The End of Gold
This Essay is based on the talk I gave at the last ValueOfBitcoin conference. It includes a lot of ideas that I have previously outlined in my essays Mass Adoption of Bitcoin’s Values and Stop Calling For A Free Market In Money. The argumentation is built from the ground up, which means we will start with the functions and properties of money.
Also, we will only compare Bitcoin and Gold in their function as money. There are many good reasons to invest in gold—and other assets such as real estate—but as I will show, believing it is superior money should not be one of those reasons. Therefore, this essay is not an attack on gold as an investment but only an attack on gold as money.
The Functions of Money
The primary function of money is means of exchange. The other two functions—store of value and unit of account—are sub-functions and can be derived from the means of exchange function. They are only important insofar as they help the means of exchange function. Store of value, for example, is important if you want to exchange your money at a later point in time. It should be obvious then that many things are a great store of value but bad money—e.g., real estate and art. The point of this essay is to show that gold belongs in the same category.
The Properties of Money
These three categories—Scaleness, Darkness, and Hardness—were put forward by Giacomo Zucco, but similar frameworks have been suggested by others and are almost universally accepted. Scaleness expresses the desire for something easily portable across time and space, while it can also be used in small and large quantities. Darkness captures the need for financial privacy. And Hardness refers to the difficulty of creating more supply, which also includes counterfeiting. For a deeper dive into the origins of money and the need for these properties, I recommend reading Nick Szabo’s essay Shelling out, and Giacomo’s series Discovering Bitcoin. We will discuss each of these properties in detail later, but let us first take a brief look at the history of gold.

= About this task =
In the essay on gold and Bitcoin, who put forward the three categories of Scaleness, Darkness, and Hardness?

= Data below =

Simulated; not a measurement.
{"formula": "BaSrAg10", "space_group": "Pmmm", "property": "orbital make-up of the electronic states", "method": {"name": "r²SCAN, with Löwdin's projections of the states", "program": "our DFT code", "known_error": "In our tests on 61 crystals, our DFT code and VASP agreed within 0.05 eV on a centre and 1 point on a share nine times in ten, but another choice of orbitals often changes a share by 10 to 60% of itself, and typically moves a centre by 0.1 eV, or by 0.3 for an early metal's d and 0.7 for a metal's p."}, "notes": ["Our DFT code projects the states on free atoms' orbitals, made orthogonal by Löwdin's method, and our own script averages over energy, so counts and shares are approximate.", "A shell's centre is the mean energy of the middle 80% of its filled states, over all its element's atoms, and its marks are the means around their 10% and 90% points. Its count includes its share of the bonds, so a formally empty shell has one too.", "Energies are from the Fermi level, and states are counted down to −12 eV, or −17 for Ba 5p. A shell may have gaps between its marks, so its centre is a mean and needn't be a level. Weight in a distant band can pull a mark far out, and the centre too.", "Densities of states are of both spins, and are converged to about 5%, except beside narrow peaks and in dips. Those at the Fermi level are averaged over about 0.1 eV, so beside a steep edge they take in its tail.", "The empty d shells of Ba and Sr are projected on for the shares, and not for the counts.", "The d shells of Ba and Sr are wide enough to take in part of the neighbours' states, so their weight at the Fermi level can be too high.", "These states are calculated without spin–orbit coupling, which would split Ba 5p."], "caution": "Some of these results are doubtful; see the notes after them.", "structure": {"cell": {"a": 4.613, "b": 5.768, "c": 9.981}, "sites": [["Ba", "1a", 0, 0, 0], ["Sr", "1g", 0, 0.5, 0.5], ["Ag", "1d", 0.5, 0, 0.5], ["Ag", "1f", 0.5, 0.5, 0], ["Ag", "2q", 0, 0, 0.3383], ["Ag", "2r", 0, 0.5, 0.1721], ["Ag", "4v", 0.5, 0.2524, 0.2545]], "relaxed_in": "r²SCAN", "starting_structure": "a calculated one from the Alexandria database"}, "values": {"filled_shells": {"Ba 5p": {"electrons_per_atom": 6.0, "centre_eV": -14.17, "lower_mark_eV": -14.2, "upper_mark_eV": -14.1}, "Ag 4d": {"electrons_per_atom": 9.9, "centre_eV": -4.92, "lower_mark_eV": -6.1, "upper_mark_eV": -3.8}}, "states_at_the_fermi_level_per_eV_per_atom": 0.4, "mean_states_per_eV_per_atom_in_ranges_from_the_fermi_level": {"−1.5 to 0 eV": 0.27, "−0.3 to 0 eV": 0.35, "0 to 0.3 eV": 0.43, "0 to 1.5 eV": 0.48}, "shares_at_the_fermi_level_percent": {"Ba 5d": 18, "Sr 4d": 13, "Ag 4d": 10, "the rest": 59}, "states_at_the_fermi_level_per_eV_per_atom_of_its_element": {"Ba 5d": 0.86, "Sr 4d": 0.61, "Ag 4d": 0.05}}, "ground_state": {"method": "r²SCAN", "program": "our DFT code", "energy_above_hull_meV_per_atom": 0, "magnetic_order": "none"}, "notes_on_the_results": {"notes": ["Within 1.5 eV of the Fermi level the density of states, per eV and atom and averaged over about 0.1 eV, is highest (0.54) at +0.85 eV. Within 1.5 eV of the Fermi level it is lowest (0.21) at −1.45 eV.", "The rest of the states lies in shells that aren't named, such as most elements' outer s, or in no orbital, as between the atoms. At the Fermi level it is so large that the named shells are a poor description. Most metals' empty p shells aren't projected on, so their neighbours' counts and shares take in part of that weight."]}, "run_times": {"this_property": ["Our DFT code, r²SCAN single point with density of states, 2 runs (12 atoms, 192 k-points, 1,176-point k-mesh for the density of states): 30 to 73 s each on 16 vCPUs.", "Of these, the runs added for the analysis of the shells (methods run: r²SCAN) used 19 vCPU-minutes.", "Of these, the runs added for the analysis of the Fermi level (methods run: r²SCAN) used 8.0 vCPU-minutes.", "A calculation may also rest on runs that weren't added for it."]}}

= Response for this exercise =
Giacomo Zucco